The share price of the Portfolio will fluctuate and you may lose money. There is no guarantee that the Portfolio will achieve its investment objective.

 

 

Foreign (Non-U.S.) Securities Risk: Investments in foreign securities entail significant risks in addition to those customarily associated with investing in U.S. securities. These risks include risks related to adverse market, economic, political and regulatory factors and social instability, all of which could disrupt the financial markets in which the Portfolio invests and adversely affect the value of the Portfolio’s assets.

 

 

Country Concentration Risk: The Portfolio may not always be diversified among countries or regions and the effect on the share price of the Portfolio of specific risks such as political, regulatory and currency may be magnified due to concentration of the Portfolio’s investments in a particular country or region.

 

 

Sector Risk: The Portfolio may have more risk because of concentrated investments in a particular market sector, such as the financials, consumer discretionary, information technology or industrials sector.
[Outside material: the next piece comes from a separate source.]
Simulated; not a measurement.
{"material": "amorphous SiO₂/largely crystalline HfO₂ with an oxide layer of 75% Tb and 25% Ti", "family": "dipole layers between amorphous silica and largely crystalline hafnia", "design": {"dopant": "Ti", "codopant": "Tb", "share": 75}, "added_cations_1e14_per_cm2": {"Tb": 5.44, "Ti": 1.81}, "method": "Learned potentials made this structure. NEP89 quenched the two films, and PET-MAD relaxed them, and then, with every mass set to 25 u, melted the middle of the stack at 5000 K, held it at 3200 K for 4.5 ps, cooled it to 1400 K in 9 ps and then to 100 K, and relaxed it. r²SCAN in our DFT code at 500 eV (PAW, Γ point, dipole correction) then relaxed it for up to 12 steps, towards 0.12 eV/Å. Atoms tagged 0 stayed where the potentials put them, and those tagged 2 moved as one body. The undoped stacks' and crystalline oxides' values were calculated beforehand in our DFT code, with the same PAW files. A threshold shift is the vacuum step of a blank, which is the same stack with a layer of HfO₂, less this stack's. The learned potential is poor for open 4f shells, so it melted Y in place of Tb, and only the DFT relaxation tells the two apart. There Tb is trivalent, with its 4f electrons held in the core, so their levels are left out of the gap.", "check_against_measurements": "This method missed its check: for six elements, differences between mean shifts were 0.32 V off, where 0.25 was allowed and predicting no change gives 0.44. That supports a large change's direction, and not its size. The other quantities are unchecked. No measured shift was compared for Tb. Measured with Ti alone, in other stacks: about +0.25 V for 1 nm of its oxide (Maeng et al., Applied Physics Letters 96, 082905, 2010).", "limits": "There is no silicon channel, gate metal or fixed charge, and the layer was put at the interface by hand. The potentials have no explicit long-range electrostatics. PET-MAD's energies favour large dipoles more than r²SCAN's do, so it probably exaggerates differences between layers. The slab's free faces can set its gap. The melt's height is fixed by an assumed volume for each oxide, which the added thickness mostly repeats.", "note": "This is one small glass. Its step scatters from glass to glass by 0.6 to 1.2 V, depending on the layer, so only the mean of many is a prediction. A state's shares are as our DFT code divides it among the atoms, and another division would give other shares.", "caution": "Some of these results are doubtful; see the notes after them.", "zero_of_the_shifts": "The blank only adds HfO₂ to HfO₂, which should shift nothing, yet its vacuum step lies 0.26 ± 0.05 V from that of the stack with no layer, for an unknown cause. So the zero of these shifts is unsure by about that much, and those from the blank were mostly more negative than the measured ones. This layer's mean shift is negative from the blank and positive from the stack with no layer, so the calculation doesn't show which way it moves a threshold.", "threshold_shift_of_all_cells_V": {"mean": -0.257, "standard_error": 0.068, "cells": 128, "mean_from_the_stack_with_no_layer": 0.008}, "r2SCAN": {"vacuum_step_hafnia_less_silica_eV": -0.652, "slab_gap_eV": 3.2, "highest_filled_state_shares": {"O": 0.94, "Si": 0.0, "Hf": 0.05, "Tb": 0.0, "Ti": 0.0}, "lowest_empty_state_shares": {"O": 0.19, "Si": 0.01, "Hf": 0.05, "Tb": 0.0, "Ti": 0.75}, "threshold_shift_V": -0.992, "largest_force_left_eV_per_angstrom": 0.053, "dopants": {"Tb": {"effective_coordination_number": 4.81, "oxygen_bond_angstrom": 2.246, "share_of_its_oxygens_on_Si": 0.62, "share_of_its_oxygens_on_Hf": 0.38}, "Ti": {"effective_coordination_number": 4.44, "oxygen_bond_angstrom": 1.895, "share_of_its_oxygens_on_Si": 0.33, "share_of_its_oxygens_on_Hf": 0.67}}, "Si_O_Si_bridges": 42, "oxygens_on_one_Si": 13, "O_O_bonds": 0}, "structure_from_the_learned_potentials": {"cell_angstrom": [10.5, 10.5, 29.0], "elements": "O Si Si O O Si Si O O Si O O Si O O O O O Si O O O O O O O O O Si O O Si O O O Si Si O O O Si O O O Si O O Si O O Si Si Si O Si O O O O Si O O Si Si Si O Si Si O O O O O O Hf O Hf Hf O O O O Hf Hf O Hf O O O O O O Hf Hf O O Hf Hf O O Hf O O Hf Hf O O O O Hf Hf O O Hf O O Hf O O O O O Hf O O Hf O Hf O Hf O O O O Hf O O O Hf O O O O Hf O O Tb Tb Ti Tb O O O O O O O O Tb Tb O O O Tb Ti", "tags": "011101000001011010001111010101010000000011110111101000111001010111011001112211222121221112221211221122122221111211211122121212111222221211221121111111111111111111111", "positions_angstrom": [[0.079, 10.281, 7.833], [5.886, 1.133, 14.182], [8.001, 5.735, 11.114], [1.224, 3.576, 9.987], [1.404, 2.57, 7.63], [7.017, 3.847, 9.139], [5.028, 10.358, 7.198], [2.867, 2.865, 5.519], [10.083, 4.404, 7.853], [9.795, 4.608, 6.242], [2.537, 8.238, 8.602], [8.184, 4.848, 9.718], [1.362, 2.436, 6.008], [8.97, 7.058, 10.923], [5.106, 9.695, 11.339], [9.0, 10.304, 5.674], [6.37, 6.298, 11.275], [5.268, 10.115, 8.777], [1.043, 3.939, 8.429], [8.203, 4.44, 5.89], [8.575, 9.334, 9.711], [3.998, 6.464, 12.045], [1.27, 0.646, 11.79], [1.489, 6.752, 10.598], [4.459, 1.349, 6.894], [9.696, 9.679, 12.054], [0.972, 0.906, 5.618], [2.935, 0.053, 10.054], [0.024, 10.211, 6.196], [1.831, 6.506, 13.391], [4.045, 9.175, 6.665], [5.756, 2.588, 11.365], [6.815, 3.069, 7.674], [0.403, 8.743, 5.675], [2.076, 5.134, 8.035], [9.358, 0.05, 8.886], [3.682, 5.298, 8.256], [0.218, 3.483, 5.481], [10.279, 6.094, 5.792], [7.656, 1.917, 5.555], [5.015, 5.439, 10.779], [2.533, 8.686, 11.996], [4.392, 1.46, 14.678], [4.917, 3.988, 11.671], [0.621, 7.326, 6.415], [3.649, 5.532, 9.872], [6.213, 1.926, 12.734], [4.568, 0.057, 10.167], [7.592, 8.58, 12.392], [2.228, 7.192, 6.204], [1.88, 9.801, 11.022], [4.264, 2.882, 6.366], [7.805, 0.562, 6.42], [8.265, 0.832, 7.965], [10.067, 0.73, 11.7], [6.946, 2.678, 10.298], [5.752, 4.809, 9.37], [6.435, 10.212, 6.415], [4.238, 3.925, 7.623], [1.61, 3.716, 14.529], [4.31, 6.599, 7.503], [4.982, 7.334, 14.829], [3.308, 7.849, 7.213], [2.372, 7.024, 11.979], [1.167, 7.724, 9.294], [9.819, 1.036, 10.115], [7.058, 3.302, 6.103], [8.682, 8.65, 11.217], [2.241, 4.911, 15.549], [5.545, 3.432, 5.486], [0.199, 7.421, 7.999], [9.557, 1.771, 12.747], [9.731, 7.07, 19.91], [6.199, 10.069, 14.068], [4.249, 3.703, 21.993], [0.367, 3.706, 23.467], [5.622, 8.968, 19.375], [6.195, 7.633, 16.566], [5.664, 5.458, 21.51], [3.135, 5.453, 21.705], [2.809, 0.202, 23.516], [9.538, 0.26, 16.067], [6.912, 1.952, 23.093], [5.641, 5.533, 19.181], [8.386, 5.453, 21.705], [6.913, 8.952, 23.094], [2.628, 1.976, 17.957], [1.894, 2.508, 15.591], [10.443, 2.304, 17.851], [8.058, 7.202, 23.517], [5.618, 3.706, 23.465], [5.662, 1.956, 21.508], [1.702, 3.717, 17.452], [1.664, 8.951, 23.095], [1.678, 7.693, 16.671], [1.434, 3.571, 19.528], [1.663, 5.452, 23.096], [4.25, 7.203, 21.994], [5.131, 2.006, 17.281], [2.457, 5.371, 18.262], [1.663, 1.952, 23.093], [0.368, 0.206, 23.467], [1.438, 10.167, 18.497], [9.5, 3.703, 21.993], [9.5, 7.205, 21.994], [0.367, 7.208, 23.469], [0.413, 1.957, 21.51], [1.714, 7.414, 19.48], [9.794, 0.251, 19.815], [0.646, 5.557, 19.488], [8.871, 3.694, 18.014], [3.136, 8.952, 21.705], [4.79, 6.114, 17.41], [8.399, 0.067, 17.816], [8.059, 0.202, 23.516], [9.434, 4.099, 19.865], [0.243, 8.813, 19.462], [7.654, 2.015, 18.124], [2.808, 7.2, 23.518], [3.135, 1.955, 21.704], [10.478, 5.018, 17.5], [8.385, 8.954, 21.705], [0.706, 9.58, 16.42], [2.809, 3.702, 23.519], [6.883, 4.425, 18.071], [9.499, 0.204, 21.992], [4.403, 7.195, 19.871], [5.699, 1.787, 19.249], [9.694, 8.907, 17.784], [4.248, 0.204, 21.992], [5.617, 0.207, 23.466], [0.414, 5.458, 21.511], [8.385, 1.954, 21.703], [5.617, 7.206, 23.469], [3.143, 7.279, 18.021], [0.414, 8.956, 21.509], [2.492, 3.589, 13.192], [2.52, 10.383, 15.986], [6.914, 5.452, 23.095], [5.664, 8.956, 21.51], [6.952, 10.459, 19.324], [7.017, 1.876, 15.088], [8.059, 3.702, 23.518], [0.986, 1.545, 19.355], [10.434, 8.504, 14.893], [0.746, 9.092, 10.105], [8.585, 3.324, 13.899], [0.444, 6.457, 15.285], [3.362, 1.368, 16.265], [4.037, 5.506, 14.344], [4.879, 3.66, 19.785], [0.087, 4.189, 14.396], [4.576, 8.745, 17.661], [7.113, 9.523, 16.734], [8.244, 3.838, 16.027], [7.743, 7.343, 15.391], [8.232, 4.847, 12.416], [4.585, 1.697, 10.613], [2.488, 2.62, 11.278], [5.557, 8.291, 12.841], [6.722, 7.356, 18.651], [5.499, 4.209, 15.287], [4.477, 0.27, 19.839], [8.353, 9.294, 14.71], [6.452, 3.247, 16.393]]}, "structure_after_r2SCAN": {"cell_angstrom": [10.5, 10.5, 29.0], "elements": "O Si Si O O Si Si O O Si O O Si O O O O O Si O O O O O O O O O Si O O Si O O O Si Si O O O Si O O O Si O O Si O O Si Si Si O Si O O O O Si O O Si Si Si O Si Si O O O O O O Hf O Hf Hf O O O O Hf Hf O Hf O O O O O O Hf Hf O O Hf Hf O O Hf O O Hf Hf O O O O Hf Hf O O Hf O O Hf O O O O O Hf O O Hf O Hf O Hf O O O O Hf O O O Hf O O O O Hf O O Tb Tb Ti Tb O O O O O O O O Tb Tb O O O Tb Ti", "tags": "011101000001011010001111010101010000000011110111101000111001010111011001112211222121221112221211221122122221111211211122121212111222221211221121111111111111111111111", "positions_angstrom": [[0.079, 10.281, 7.833], [5.788, 1.078, 14.003], [7.95, 5.783, 10.991], [1.173, 3.573, 9.977], [1.404, 2.57, 7.63], [7.018, 3.882, 9.099], [5.028, 10.358, 7.198], [2.867, 2.865, 5.519], [10.083, 4.404, 7.853], [9.795, 4.608, 6.242], [2.537, 8.238, 8.602], [8.15, 4.958, 9.565], [1.362, 2.436, 6.008], [8.969, 7.062, 10.867], [5.02, 9.831, 11.354], [9.0, 10.304, 5.674], [6.327, 6.366, 11.148], [5.268, 10.115, 8.777], [1.043, 3.939, 8.429], [8.203, 4.44, 5.89], [8.574, 9.309, 9.621], [3.957, 6.418, 11.992], [1.254, 0.594, 11.801], [1.449, 6.728, 10.539], [4.459, 1.349, 6.894], [9.679, 9.607, 11.991], [0.972, 0.906, 5.618], [2.908, 0.149, 10.037], [0.024, 10.211, 6.196], [1.747, 6.488, 13.286], [4.045, 9.175, 6.665], [5.797, 2.62, 11.274], [6.815, 3.069, 7.674], [0.403, 8.743, 5.675], [2.076, 5.134, 8.035], [9.358, 0.05, 8.886], [3.682, 5.298, 8.256], [0.218, 3.483, 5.481], [10.279, 6.094, 5.792], [7.656, 1.917, 5.555], [4.991, 5.429, 10.766], [2.574, 8.649, 11.9], [4.268, 1.461, 14.352], [4.974, 3.996, 11.664], [0.621, 7.326, 6.415], [3.625, 5.509, 9.862], [6.264, 1.868, 12.59], [4.553, 0.135, 10.127], [7.495, 8.639, 12.209], [2.228, 7.192, 6.204], [1.897, 9.798, 10.99], [4.264, 2.882, 6.366], [7.805, 0.562, 6.42], [8.265, 0.832, 7.965], [10.062, 0.66, 11.692], [7.033, 2.728, 10.263], [5.711, 4.773, 9.356], [6.435, 10.212, 6.415], [4.238, 3.925, 7.623], [1.462, 3.693, 14.278], [4.31, 6.599, 7.503], [4.847, 7.357, 14.652], [3.308, 7.849, 7.213], [2.338, 6.989, 11.906], [1.158, 7.732, 9.279], [9.819, 1.014, 10.116], [7.058, 3.302, 6.103], [8.65, 8.641, 11.123], [2.064, 4.845, 15.351], [5.545, 3.432, 5.486], [0.199, 7.421, 7.999], [9.494, 1.645, 12.749], [9.592, 7.013, 19.562], [6.065, 10.014, 13.925], [4.094, 3.646, 21.649], [0.212, 3.648, 23.123], [5.498, 8.913, 19.052], [6.121, 7.592, 16.286], [5.51, 5.401, 21.166], [2.98, 5.396, 21.361], [2.654, 0.144, 23.172], [9.459, 0.256, 15.804], [6.758, 1.895, 22.749], [5.443, 5.455, 18.857], [8.231, 5.396, 21.361], [6.759, 8.894, 22.749], [2.486, 1.905, 17.638], [1.744, 2.437, 15.284], [10.299, 2.263, 17.554], [7.903, 7.144, 23.173], [5.463, 3.649, 23.121], [5.507, 1.898, 21.164], [1.576, 3.666, 17.169], [1.509, 8.893, 22.751], [1.538, 7.648, 16.38], [1.307, 3.512, 19.213], [1.509, 5.394, 22.752], [4.096, 7.146, 21.65], [4.977, 1.962, 16.976], [2.343, 5.327, 17.979], [1.509, 1.895, 22.749], [0.213, 0.148, 23.122], [1.301, 10.113, 18.159], [9.346, 3.646, 21.649], [9.345, 7.147, 21.649], [0.212, 7.15, 23.125], [0.258, 1.899, 21.166], [1.58, 7.381, 19.15], [9.638, 0.188, 19.457], [0.532, 5.521, 19.17], [8.743, 3.657, 17.728], [2.981, 8.895, 21.361], [4.633, 6.035, 17.046], [8.309, 0.046, 17.532], [7.904, 0.144, 23.172], [9.306, 4.041, 19.561], [0.097, 8.747, 19.12], [7.504, 1.982, 17.839], [2.654, 7.142, 23.174], [2.98, 1.897, 21.36], [10.346, 4.981, 17.213], [8.23, 8.896, 21.361], [0.606, 9.55, 16.101], [2.655, 3.645, 23.175], [6.742, 4.382, 17.786], [9.344, 0.146, 21.648], [4.246, 7.142, 19.526], [5.563, 1.713, 18.944], [9.571, 8.836, 17.43], [4.094, 0.146, 21.648], [5.462, 0.15, 23.122], [0.26, 5.4, 21.167], [8.231, 1.897, 21.359], [5.462, 7.149, 23.125], [3.016, 7.239, 17.697], [0.259, 8.899, 21.165], [2.416, 3.638, 12.992], [2.433, 10.322, 15.627], [6.759, 5.394, 22.751], [5.509, 8.899, 21.166], [6.82, 10.406, 19.01], [6.916, 1.767, 14.953], [7.905, 3.644, 23.174], [0.849, 1.491, 19.035], [10.332, 8.484, 14.589], [0.758, 9.108, 10.072], [8.42, 3.266, 13.692], [0.225, 6.413, 15.061], [3.227, 1.318, 15.952], [3.92, 5.481, 14.279], [4.708, 3.595, 19.451], [-0.054, 4.161, 14.115], [4.463, 8.694, 17.341], [7.034, 9.462, 16.469], [8.123, 3.812, 15.773], [7.636, 7.304, 15.057], [8.127, 4.844, 12.25], [4.636, 1.785, 10.443], [2.499, 2.55, 11.173], [5.462, 8.244, 12.698], [6.578, 7.272, 18.354], [5.441, 4.118, 14.97], [4.334, 0.206, 19.496], [8.265, 9.305, 14.445], [6.324, 3.187, 16.16]]}, "notes_on_the_results": {"known_limit": "Where our DFT code holds a lanthanide's 4f shell in the core, it uses pslibrary's PAW files with an added f projector. That projector was set by agreement with VASP, so a repeat in VASP isn't wholly independent. "}, "run_times": ["melt and quench of 2 cells with the learned potential PET-MAD, 64 runs (165 atoms): 2,053 to 5,616 s each on 4 vCPUs (AMD EPYC, Intel Xeon).", "r²SCAN relaxation in our DFT code, 128 runs (165 atoms): 130 to 933 s each on 16 vCPUs (AMD EPYC, Intel Xeon).", "HSE06 single point in our DFT code, 4 runs (165 atoms): 661 to 766 s each on 16 vCPUs (AMD EPYC)."]}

Market or economic factors affecting that sector could have a major effect on the value of the Portfolio’s investments.

 

 

Emerging Markets Securities Risk: The risks of investing in foreign (non-U.S.) securities are heightened with respect to issuers in emerging-market countries because the markets are less developed and less liquid and there may be a greater amount of economic, political and social uncertainty, and these risks are even more pronounced in “frontier” markets, which are investable markets with lower total market capitalization and liquidity than the more developed emerging markets. In addition, the value of the Portfolio’s investments may decline because of factors such as unfavorable or unsuccessful government actions and reduction of government or central bank support.

 

 

Foreign Currency Risk: This is the risk that changes in foreign (non-U.S.) currency exchange rates may negatively affect the value of the Portfolio’s investments or reduce the returns of the Portfolio. For example, the value of the Portfolio’s investments in foreign securities and foreign currency positions may decrease if the U.S. Dollar is strong (i.e., gaining value relative to other currencies) and other currencies are weak (i.e., losing value relative to the U.S. Dollar).

 

 

Actions by a Few Major Investors: In certain countries, volatility may be heightened by actions of a few major investors. For example, substantial increases or decreases in cash flows of mutual funds investing in these markets could significantly affect local stock prices and, therefore, share prices of the Portfolio.

 

 

Illiquid Investments Risk: Illiquid investments risk exists when particular investments are difficult to purchase or sell, possibly preventing the Portfolio from purchasing or selling these securities at an advantageous price. Illiquid securities may also be difficult to value.

 

 

Redemption Risk: The Portfolio may experience heavy redemptions that could cause the Portfolio to liquidate its assets at inopportune times or unfavorable prices or increase or accelerate taxable gains or transaction costs and may negatively affect the Portfolio’s net asset value, or performance, which could cause the value of your investment to decline. Redemption risk is heightened during periods of overall market turmoil.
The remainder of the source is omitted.